* Return to pre-crisis levels seen in couple if years
* Competition severe on export markets
* Domestic market hit by weak consumer demand
By Svetlana Kovalyova
VICENZA, Italy, Sept 10 (Reuters) - Jewellery exports from Italy, the world's top exporter, are expected to stabilise in 2010 after years of decline, but it will take the industry a few years to return to pre-crisis levels, industry officials said.
Italian jewellers, who sell about 70 percent of their output abroad, have seen their share of global markets shrink over the past seven to eight years as rivals in China, India and Turkey have made inroads, and the global economic crisis in recent years dealt them a heavy blow.
Demand from China and other emerging markets powered a 23 percent jump in Italian jewellery exports to 1.78 billion euros ($2.3 billion) in the first five months of this year, but stripped of the impact of high metal prices, sales volumes were flat.
"These first, timid positive signals come from places which are far away from our traditional markets," Roberto Ditri, chairman of Fiera di Vicenza, which organised an international jewellery fair, said at its opening on Friday.
Export volumes in 2010 are expected to stabilise at the low levels of 2009 and start a moderate recovery next year, Stefano de Pascale, the director of Italian goldsmiths' body Federorafi, told Reuters at the fair.
De Pascale warned against betting too much on expanding sales in the potentially huge markets of China and India because of high import duties and other customs barriers. "China and India are pretty closed markets.
These two countries also have strong jewellery traditions of their own, and it would take a while for local consumers to switch to Italian designs, said Umberto Picchiotti, chairman of upmarket diamond-rich jeweller Picchiotti.
"Real recovery depends on the U.S. market. When it takes off, everyone will take off. It is still the major jewellery market," Picchiotti said, adding sales of his $20,000-60,000 pieces on the U.S. market have picked up this year.
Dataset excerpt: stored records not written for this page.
Relaxed point defects in ScRhO3 (R32)

Each is one defect in a periodic cell, named by the atoms that it adds and removes. Nearby atoms may have rearranged, and its site needn't be the most stable one. Unless it was free, the lattice is the bulk crystal's, which may come from another functional.

Mg in place of one Sc atom (MgO48Rh16Sc15, charge -1), loosely relaxed in r2SCAN:
80
Lattice="-5.0971 -8.8284 0 -10.1942 0 0 -5.0971 -2.9428 -9.8707" pbc="T T T"
O -10.949 -10.442 -9.862
O -5.87 -4.264 -9.861
O -13.76 -2.955 -9.864
Sc -15.29 -8.829 -8.867
Sc -10.196 -8.802 -8.856
Sc -12.717 -4.427 -8.855
Sc -7.668 -4.432 -8.856
Rh -12.738 -7.355 -8.465
Rh -7.649 -7.358 -8.463
Rh -10.191 -2.951 -8.464
Rh -5.096 -2.945 -8.455
O -14.491 -10.216 -7.41
O -9.395 -10.215 -7.405
O -16.89 -8.831 -7.41
O -11.79 -8.829 -7.399
O -14.491 -7.446 -7.41
O -9.395 -7.449 -7.394
O -11.946 -5.801 -7.393
O -6.847 -5.8 -7.399
O -14.34 -4.415 -7.405
O -9.241 -4.416 -7.394
O -11.943 -3.034 -7.4
O -6.845 -3.033 -7.405
Rh -17.846 -10.304 -6.34
Rh -12.736 -10.306 -6.339
Rh -15.288 -5.88 -6.34
Rh -10.193 -5.887 -6.346
Sc -15.29 -8.829 -5.952
Sc -10.209 -8.878 -5.916
Sc -12.775 -4.376 -5.916
Sc -7.59 -4.405 -5.916
O -16.313 -10.299 -4.942
O -13.507 -8.981 -4.942
O -8.401 -8.971 -4.938
O -16.052 -7.209 -4.94
O -10.949 -7.217 -4.935
O -13.76 -5.896 -4.939
O -8.663 -5.876 -4.938
O -10.967 -4.568 -4.937
O -5.829 -4.56 -4.914
O -8.418 -2.795 -4.938
O -3.328 -2.771 -4.914
O -6.129 -1.499 -4.915
Mg -5.095 -2.943 -3.958
Sc -12.74 -7.367 -3.929
Sc -7.638 -7.352 -3.928
Sc -10.201 -2.941 -3.929
Rh -10.193 -5.887 -3.529
Rh -5.088 -5.88 -3.525
Rh -7.643 -1.485 -3.526
Rh -2.557 -1.47 -3.524
O -11.941 -8.753 -2.47
O -6.843 -8.735 -2.462
O -14.333 -7.366 -2.462
O -9.237 -7.355 -2.47
O -11.942 -5.984 -2.471
O -6.841 -5.967 -2.47
O -9.401 -4.326 -2.47
O -4.297 -4.332 -2.495
O -11.8 -2.944 -2.47
O -6.699 -2.943 -2.493
O -9.404 -1.563 -2.463
O -4.298 -1.559 -2.498
Rh -15.29 -8.829 -1.403
Rh -10.184 -8.837 -1.424
Rh -12.754 -4.421 -1.424
Rh -7.644 -4.404 -1.422
Sc -5.096 -2.944 -1.113
Sc -12.742 -7.368 -1.009
Sc -7.633 -7.354 -1.01
Sc -10.2 -2.937 -1.01
O -8.664 -8.828 -0.003
O -10.955 -7.511 -0.002
O -13.505 -5.741 0
O -8.406 -5.736 -0.001
O -11.219 -4.416 -0.004
O -6.119 -4.403 -0.016
O -8.412 -3.092 -0.001
O -3.321 -3.101 -0.015
O -5.847 -1.329 -0.014
Relaxed structures: CdTe/Cd0.125Mg0.875Te on CdTe(110)

Each layer is strained to the substrate's lattice, and an alloy is one quasirandom cell.

Bulk Cd0.125Mg0.875Te, strained in its (110) plane (2 Cd, 14 Mg and 16 Te atoms), relaxed in r2SCAN+rVV10:
32
Lattice="9.232 0 0 0 13.056 0 0 0 9.0544" pbc="T T T"
Te 6.924 4.908 1.131
Mg 4.617 6.52 1.131
Mg 9.23 6.52 1.131
Te 2.336 11.415 1.133
Te 6.893 11.411 1.133
Mg 4.615 13.05 1.134
Cd 9.23 13.033 1.143
Te 2.307 4.927 1.158
Te 4.616 1.645 3.395
Te 9.231 1.663 3.426
Mg 2.309 3.251 3.394
Mg 6.922 3.257 3.395
Te -0.001 8.174 3.394
Te 4.616 8.171 3.395
Mg 2.308 9.779 3.398
Mg 6.924 9.778 3.398
Te 2.309 4.931 5.628
Te 6.924 4.91 5.658
Mg 4.619 6.52 5.658
Mg 9.23 6.521 5.658
Te 2.308 11.435 5.659
Te 6.923 11.432 5.658
Mg 0 13.037 5.658
Mg 4.616 13.042 5.655
Te 4.645 1.623 7.92
Te 9.208 1.641 7.901
Cd 2.315 3.254 7.92
Mg 6.923 3.26 7.922
Te 0 8.172 7.922
Te 4.615 8.17 7.921
Mg 2.308 9.78 7.921
Mg 6.924 9.778 7.92

A superlattice of the two layers (36 Cd, 28 Mg and 64 Te atoms), relaxed in r2SCAN:
128
Lattice="9.232 0 0 0 13.056 0 0 0 36.5728" pbc="T T T"
Te 2.308 4.899 1.14
Te 6.924 4.879 1.109
Cd 4.622 6.536 1.124
Cd 9.226 6.535 1.123
Te 2.308 11.401 1.107
Te 6.924 11.395 1.111
Cd 4.617 13.047 1.126
Cd 9.23 13.046 1.129
Te -0.001 1.622 3.442
Te 4.617 1.621 3.441
Cd 2.308 3.258 3.448
Cd 6.924 3.262 3.437
Te 0 8.152 3.446
Te 4.616 8.153 3.447
Cd 2.308 9.792 3.439
Cd 6.924 9.79 3.443
Te 2.308 4.888 5.762
Te 6.924 4.887 5.756
Cd 0 6.523 5.761
Cd 4.616 6.523 5.761
Te 2.308 11.417 5.757
Te 6.924 11.417 5.759
Cd 0 13.052 5.76
Cd 4.616 13.052 5.76
Te 0 1.625 8.074
Te 4.616 1.624 8.076
Cd 2.308 3.26 8.077
Cd 6.924 3.261 8.073
Te 0 8.153 8.076
Te 4.616 8.153 8.075
Cd 2.308 9.789 8.073
Cd 6.924 9.789 8.074
Te 2.308 4.889 10.391
Te 6.924 4.888 10.389
Cd 0 6.524 10.392
Cd 4.616 6.525 10.391
Te 2.308 11.416 10.389
Te 6.924 11.416 10.39
Cd 0 13.051 10.388
Cd 4.616 13.052 10.392
Te 0 1.623 12.703
Te 4.616 1.622 12.709
Cd 2.308 3.258 12.703
Cd 6.924 3.258 12.703
Te 0 8.153 12.708
Te 4.616 8.153 12.706
Cd 2.308 9.788 12.705
Cd 6.924 9.788 12.705
Te 2.308 4.888 15.017
Te 6.924 4.887 15.018
Cd -0.001 6.527 15.024
Cd 4.616 6.525 15.02
Te 2.309 11.413 15.023
Te 6.923 11.413 15.023
Cd 0 13.049 15.017
Cd 4.616 13.053 15.027
Te 0 1.632 17.326
Cd 2.313 3.268 17.337
Cd 6.919 3.27 17.342
Cd 2.309 9.783 17.339
Cd 6.923 9.783 17.338
Te 4.616 1.614 17.355
Te 0 8.137 17.356
Te 4.616 8.132 17.352
Mg 4.616 0.003 19.627
Te 2.308 4.933 19.639
Te 6.924 4.933 19.647
Mg 0 6.517 19.626
Mg 4.616 6.517 19.624
Te 2.34 11.434 19.647
Te 6.892 11.436 19.645
Cd 0 13.045 19.633
Te -0.001 1.681 21.916
Te 4.617 1.655 21.879
Mg 2.315 3.256 21.87
Mg 6.918 3.262 21.884
Te -0.001 8.182 21.874
Te 4.618 8.178 21.874
Mg 2.309 9.773 21.888
Mg 6.924 9.774 21.884
Te 2.31 4.947 24.094
Te 6.923 4.923 24.136
Mg 4.623 6.529 24.13
Mg 9.226 6.528 24.129
Te 2.31 11.439 24.135
Te 6.923 11.436 24.131
Mg 0 13.031 24.127
Mg 4.617 13.041 24.123
Te 4.649 1.626 26.385
Te 9.202 1.649 26.36
Cd 2.315 3.262 26.383
Mg 6.919 3.273 26.391
Te -0.001 8.178 26.388
Te 4.616 8.175 26.387
Mg 2.308 9.777 26.384
Mg 6.923 9.777 26.383
Mg 4.622 6.527 28.647
Mg 9.226 6.527 28.646
Te 2.339 11.414 28.649
Te 6.888 11.41 28.649
Te 2.308 4.941 28.677
Te 6.923 4.918 28.65
Cd 9.229 13.037 28.658
Mg 4.615 13.053 28.652
Te 4.617 1.653 30.902
Te 9.23 1.675 30.94
Mg 2.313 3.254 30.904
Mg 6.918 3.265 30.907
Te 4.617 8.178 30.905
Te 9.23 8.182 30.901
Mg 2.309 9.776 30.912
Mg 6.923 9.777 30.912
Te 2.309 4.947 33.125
Mg 4.616 13.039 33.146
Te 6.923 4.922 33.161
Mg 4.622 6.525 33.159
Mg 9.226 6.525 33.155
Te 2.309 11.443 33.158
Te 6.923 11.439 33.158
Mg -0.001 13.033 33.159
Te 4.648 1.641 35.389
Te 9.202 1.642 35.396
Cd 2.309 3.254 35.409
Mg 6.925 3.265 35.411
Te 0 8.198 35.39
Te 4.616 8.199 35.393
Mg 2.308 9.783 35.409
Mg 6.924 9.782 35.41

Jewellers at the fair said they were also keeping an eye on economic recovery in the former Soviet block countries, where jewellery demand had boomed before the crisis.
DOMESTIC MARKET GLOOM
Gold jewellery sales in Italy, the European Union's top market by demand, are set to fall 18 percent in volume this year after a nearly 20 percent fall in 2009, a World Gold Council official said.
"People are not buying gold. They are selling it to raise some money ... It would take a few years to return to pre-crisis levels," Daniela Invernizzi, the Italian representative of the industry-sponsored WGC, told Reuters.
Mass-market Italian jewellery such as machine-made chains have been nearly priced out of the market by cheaper products from lower-cost countries, and some companies have had to close down, industry officials said without naming them.
The number of Italy's jewellery manufacturers -- mostly small, family-owned companies -- fell 1.8 percent year-on-year to 10,968 at the end of June, the fair organisers said, adding that about 13,000 jewellers were registered in Italy 10 years ago.
Business reorganisation, investment in innovative technologies and design will help Italian jewellers to beat competition on quality, even if the battle for volumes seems to be lost, industry officials said.
The fair runs from Sept. 10 to Sept. 14 in Vicenza, one of Italy's main jewellery manufacturing districts.